1. Repetition--Donne's use of repetition is more subtle than many poets' use of the device. Instead of relying on a refrain, Donne repeats structure and ideas more than mere sounds or words. For example, each stanza is not only ten lines long but also includes short opening lines and then moves to the third and fourth lines (of each stanza) containing ten syllables each. He repeats the pattern of ten syllables in the ninth and tenth lines of every stanza. If one looks at the lines that have repetitive structure, they are similar in the sense that they are the speaker's perception of what the sun truly means to mankind.
2. Personification--Donne relies strongly on his personification of the sun. He first portrays the sun as an old, fickle woman.
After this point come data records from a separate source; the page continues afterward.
{"formula": "Li1 O7 P2 W1", "sg": "P21, monoclinic", "xc": "r2SCAN+U", "magnitude of m_s(W) with SOC [μ_B]": 1.50, "total m_s (with SOC) [μB per formula unit]": 2.96}
{"formula": "Cl2 Cu1 I2 Rb2", "sg": "Cmce, orthorhombic", "xc": "r2SCAN+rVV10", "magnitude of m_s(Cu) with SOC [μ_B]": 0.47}
{"formula": "Ni1 Pt2", "sg": "Cmcm, orthorhombic", "xc": "DFT-r2SCAN", "magnitude of m_s(Ni) with SOC [μ_B]": 0.97, "total m_s (with SOC) [μB per formula unit]": 1.41}
{"formula": "Ba1 Eu2 I6", "sg": "P-31m, trigonal", "xc": "r2SCAN+rVV10", "magnitude of m_s(Eu) with SOC [μ_B]": 6.91, "total m_s (with SOC) [μB per formula unit]": 13.96}
{"formula": "Cs2UBr5Cl", "sg": "I4mm", "xc": "r2SCAN+U", "magnitude of m_s(U) with SOC [μ_B]": 1.78, "total m_s (with SOC) [μB per formula unit]": 1.90}
{"formula": "Br5 Cs2 I1 U1", "sg": "I4mm, tetragonal", "xc": "r2SCAN+U", "magnitude of m_s(U) with SOC [μ_B]": 1.84, "total m_s (with SOC) [μB per formula unit]": 1.90}
{"formula": "Na2 Pa1 Se6 Sr3", "sg": "C2/m, monoclinic", "xc": "r2SCAN+rVV10", "magnitude of m_s(Pa) with SOC [μ_B]": 0.91, "total m_s (with SOC) [μB per formula unit]": 0.93}
{"formula": "Bi1 Rh1 Sr3", "sg": "C2/m, monoclinic", "xc": "r2SCAN+rVV10", "magnitude of m_s(Rh) with SOC [μ_B]": 0.23}
{"formula": "H1 I6 Np1", "sg": "C2/m, monoclinic", "xc": "r2SCAN+rVV10", "magnitude of m_s(Np) with SOC [μ_B]": 2.57}
{"formula": "Br4 Fe1 Fr1", "sg": "P21/c, monoclinic", "xc": "r2SCAN+U+rVV10", "magnitude of m_s(Fe) with SOC [μ_B]": 3.88}
{"formula": "Ir1 Mn1 Pt14", "sg": "Amm2, orthorhombic", "xc": "DFT-r2SCAN", "magnitude of m_s(Mn) with SOC [μ_B]": 4.06, "magnitude of m_s(Ir) with SOC [μ_B]": 0.15}
{"formula": "Cs3 Pa1 Se3", "sg": "C2/m, monoclinic", "xc": "r2SCAN+rVV10", "magnitude of m_s(Pa) with SOC [μ_B]": 0.52, "total m_s (with SOC) [μB per formula unit]": 0.98}
{"formula": "Cu2 F9 Pb1 Tl3", "sg": "C2/m, monoclinic", "xc": "DFT-r2SCAN", "magnitude of m_s(Cu) with SOC [μ_B]": 0.73}
{"formula": "Ga5 Pd1 U1", "sg": "P4/mmm, tetragonal", "xc": "DFT-r2SCAN", "magnitude of m_s(U) with SOC [μ_B]": 2.04}
{"formula": "I8 Na2 Pb1 Pu1", "sg": "P2/m, monoclinic", "xc": "r2SCAN+U", "magnitude of m_s(Pu) with SOC [μ_B]": 4.24}
{"formula": "Ce3 N8 Pu1 Sr4", "sg": "R-3m, rhombohedral", "xc": "DFT-r2SCAN", "magnitude of m_s(Pu) with SOC [μ_B]": 3.46, "total m_s (with SOC) [μB per formula unit]": 3.83}
{"formula": "Ir1 O7 Sc3", "sg": "C2221, orthorhombic", "xc": "DFT-r2SCAN", "magnitude of m_s(Ir) with SOC [μ_B]": 0.74}
{"formula": "Cl2 O2 Pu1", "sg": "Pnma, orthorhombic", "xc": "DFT-r2SCAN", "magnitude of m_s(Pu) with SOC [μ_B]": 1.49, "total m_s (with SOC) [μB per formula unit]": 1.88}
{"formula": "PuIrH3", "sg": "P-1", "xc": "DFT-r2SCAN", "magnitude of m_s(Pu) with SOC [μ_B]": 4.20, "total m_s (with SOC) [μB per formula unit]": 4.85}
{"formula": "Pa1 Rb2 Te4 Y1", "sg": "P2/m, monoclinic", "xc": "r2SCAN+rVV10", "magnitude of m_s(Pa) with SOC [μ_B]": 1.35}
{"formula": "Co2 Hf2 Si3 Zr1", "sg": "Cmcm, orthorhombic", "xc": "DFT-r2SCAN", "magnitude of m_s(Co) with SOC [μ_B]": 0.71, "total m_s (with SOC) [μB per formula unit]": 1.44}
{"formula": "Rb3Ac2US6", "sg": "C2/m", "xc": "r2SCAN+rVV10", "magnitude of m_s(U) with SOC [μ_B]": 2.51, "total m_s (with SOC) [μB per formula unit]": 2.89}
{"formula": "Rh2FeSn", "sg": "Fm-3m", "xc": "DFT-r2SCAN", "magnitude of m_s(Rh) with SOC [μ_B]": 0.31, "magnitude of m_s(Fe) with SOC [μ_B]": 3.36}
{"formula": "LaCm4N5", "sg": "I4, tetragonal", "xc": "DFT-r2SCAN", "Cm spin moment magnitude (with SOC) [μ_B]": 6.21, "total m_s (with SOC) [μB per formula unit]": 27.29}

BUSY old fool, unruly Sun,
Why dost thou thus,
Through windows, and through curtains, call on us?
Must to thy motions lovers' seasons run?
Saucy pedantic wretch, go chide
Late school-boys and sour prentices (lines 1-6).
Donne views the sun as someone who enjoys disturbing others' pleasure, whether it is lovers who must break away from the romance of the night or boys who are up to no good under the cover of darkness. The poet continues to use personification to illustrate that the sun is an old woman who wants attention but who really has no true power over man. In fact, the speaker claims that he can ignore the "old woman" (the sun) simply by closing his eyes if he so chooses (Stanza 2).
3. The irony is connected to the truth presented in Stanza 3.
Thou, Sun, art half as happy as we,
In that the world's contracted thus ;
Thine age asks ease, and since thy duties be
To warm the world, that's done in warming us (lines 25-28).
The irony lies in the idea that the sun should be viewed by humans as a power to be respected, but the speaker still feels that he can command her or even try to "ease" her work in her old age.
In one of Donne's most famous lines, at the very start of "The Sun Rising," the speaker personifies the sun as a "busy old fool" because its appearance signals the end of night and of his time in bed with his beloved. His use of repetition consists not so much in repeating specific words or sounds as it does in his insistent "questioning" of the sun, hammering away at it with a kind of good-natured anger about the interruption of his love-making.
The irony of this poem is rooted in the basic contradiction between the speaker's "anger" at the sun, and his simultaneous acknowledgement that the sun illuminates his beloved. And his tone, despite this anger, is joyful. Of the sun's rays, he says "I could eclipse and cloud them with a wink, / But that I would not lose her sight so long." The personification of the sun is extended to the claim that the sun's "happiness" is diminished because the whole world has been contracted to this bedroom. This is typical of the extravagant conceits used by Donne and the other metaphysical poets. And in the final stanza, the ultimate irony is that the speaker appears to "blame" the sun for intruding upon him and his woman, yet celebrates the sunlight because the splendor of this couple in love is so great that it is projected outward to the rest of the world: " . . . and since thy duties be to warm the world, / That's done in warming us."